Gen Z is AI's harshest critic. And it's the most willing customer.
Gen Z is AI's harshest critic. And it's the most willing customer. Let me explain that.
I have been reviewing recent research on Gen Z and AI, and I can't help but come to the conclusion above (at least for now).
A fair warning: these are early days, and we know that things are rapidly progressing in this space, but the signals seem 𝗶𝗻𝘁𝘂𝗶𝘁𝗶𝘃𝗲𝗹𝘆 𝗿𝗶𝗴𝗵𝘁, and there appears to be early consensus within the marketing ecosystem community I regularly chat with. Also, I'm not sure if there is a distinction between brand content and general creator content. For this post, I am assuming the signal is for branded content rather than entertainment creator content.
Gen Z has already decided AI means two different things, and they're responding accordingly.
𝗔𝗜 𝗖𝗼𝗻𝘁𝗲𝗻𝘁: Using AI to produce copy, visuals, video, and voice. Gen Z verdict: 72% negative or cautious. Their word for it: "AI slop." (Attest, 1,000 US Gen Zers, Feb 2026). Adding my own colour here.
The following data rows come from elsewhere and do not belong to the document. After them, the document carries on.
Computed values

Formula; Space group; Theory; Result
rhombohedral Ir3Ga4; R-3m, no. 166; DFT-r2SCAN; "reflectance (450 nm) 49 %; reflectance (550 nm) 51 %; reflectance (633 nm) 46 %; reflectance (650 nm) 45 %"
tetragonal CoRhGa2; P4/mmm, no. 123; DFT-r2SCAN; "states at the Fermi level per eV per atom of its element (Co 3d) 0.47; states at the Fermi level per eV per atom of its element (Rh 4d) 0.52; states at the Fermi level per eV per atom of its element (Ga 4s) 0.015; states at the Fermi level per eV per atom of its element (Ga 4p) 0.14"
monoclinic Au4Zn2Sn3; C2/m, no. 12; DFT-r2SCAN; "mean Bader basin volume (Au) 23.0 Å³; mean Bader basin volume (Zn) 14.0 Å³; mean Bader basin volume (Sn) 22.8 Å³"
monoclinic WMo4Al; C2/m, no. 12; DFT-r2SCAN; "nearest neighbours (Mo–Mo) 2.67 Å; nearest neighbours (W–Mo) 2.72 Å; nearest neighbours (Mo–Al) 2.74 Å"
orthorhombic ordered BaMg2.5Zn2.5; Pmmm, no. 47; DFT-r2SCAN; "permittivity at 633 nm (ε1) -11; permittivity at 633 nm (ε2) 15"
tetragonal SrCaCuO2Br2; I4mm, no. 107; r2SCAN+rVV10; hole mass (in the ab plane) 0.39 m_e
trigonal NiPd2F9; P321, no. 150; r2SCAN+U; "other spins edge below the valence band top 1.32 eV; other spins edge above the conduction band bottom 0.22 eV"
tetragonal In12GeBi3; P4/mmm, no. 123; DFT-r2SCAN; "plasma frequency 7.19 eV; rms Fermi velocity 11.0 ×10⁵ m/s; resistivity times mean free path 11.1 ×10⁻¹⁶ Ω m²; lowest plasma frequency 7.09 eV; highest plasma frequency 7.38 eV; resistivity times mean free path along best axis 11.1 ×10⁻¹⁶ Ω m²"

Simulation summary

formula  case  functional  remark  result
oxygen-vacancy–hydrogen complex near the interface of an amorphous HfO$_{2}$ film on amorphous In$_{2}$O$_{3}$  0.0 Å from interface 1 on the amorphous HfO$_{2}$ side  TASK  one site in one model; the glass itself may hold the carrier; the passivant doesn't stay bonded at the defect; includes a wider rearrangement of the stack; its depth differs with its charge; the same calculation in HSE06 missed its lab check  +3/+1 trap level above the valence band edge of amorphous In$_{2}$O$_{3}$ 2.01 eV
Si(100)-(2×1) with two Cl atoms per dimer, one at each end  C atom (in CH3AlCl; bonded to 3 H and Al) of reacted AlMe2Cl (split into CH3AlCl2 (with Cl from the slab, with no bond to the surface) and CH3 (on Si)), surface concentration Γ = 0.85 nm⁻²  PBEsol ΔSCF on r2SCAN+rVV10 geometries  not checked against measurements; other products may be lower  C 1s core-electron binding energy shift (ΔCEBE) relative to C attached to 3 H and Al in an isolated (CH3)2AlCl molecule -0.90 eV
bare Mo(110)  reaction MoCl5 → MoCl4* + Cl* at a full inhibitor layer of 1-hexyne (bound by BuCCH → C6H9* + ½ H2; 5.9 per nm²), 1.54 nm² cell, gas at 10 Pa  transition-state theory on r2SCAN+rVV10  not checked against measurements; a structure isn't fully relaxed; from a constrained structure, not a true saddle; the top may be a constrained point on the way into the layer; with estimated vibrations  log10 of the reaction probability per impingement at T = 400 °C -21.2
bond-breaking step that turns adsorbed CH$_{2}$CNH into adsorbed CH$_{2}$CN plus hydrogen adatom on Ni/Si-terminated NiSi(111)  -  rev-vdW-DF2  the surface itself rearranges  N-H separation at the saddle point for the dissociating bond 1.50 Å; abs(ν$_{imag}$) at the TS, rigid slab 1144 cm-1; q$_{ads}$(TS), net Bader charge -1.99 e; ZPE correction to the forward barrier -0.18 eV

I think it's less about using AI to generate Content or copy, and more about the outcome/Content. How authentic, on-brand, human-in-loop signals, original creativity and thinking does the Content feel? Using AI is not the resistance, but how AI-ish and all the same does the Content feel.
𝗔𝗜 𝗗𝗶𝘀𝗰𝗼𝘃𝗲𝗿𝘆: Using AI to recommend, curate, and personalise. Gen Z verdict: a growing share trusts it more than human recommendations. (eMarketer). There is no doubt that the search click has dropped. And whether AI recommends your brand, product, or service seems to be where the attention is going. No wonder the same players are chasing the 'Generative AI Monetisation' with in-discovery Ads.
𝗦𝗮𝗺𝗲 𝘁𝗲𝗰𝗵𝗻𝗼𝗹𝗼𝗴𝘆. 𝗢𝗽𝗽𝗼𝘀𝗶𝘁𝗲 𝘁𝗿𝘂𝘀𝘁 𝗽𝗿𝗼𝗳𝗶𝗹𝗲𝘀. 𝗗𝗲𝗽𝗲𝗻𝗱𝗶𝗻𝗴 𝗲𝗻𝘁𝗶𝗿𝗲𝗹𝘆 𝗼𝗻 𝘄𝗵𝗮𝘁 𝗷𝗼𝗯 𝘆𝗼𝘂'𝗿𝗲 𝗮𝘀𝗸𝗶𝗻𝗴 𝗶𝘁 𝘁𝗼 𝗱𝗼.
Here's what makes this urgent: brands are blind to the gap.
82% of ad executives believe Gen Z has a positive view of AI-generated ads. Only 45% of consumers actually do. That's a 37-point perception gap, and it could be widening as we progress. (IAB / Sonata Insights, Jan 2026)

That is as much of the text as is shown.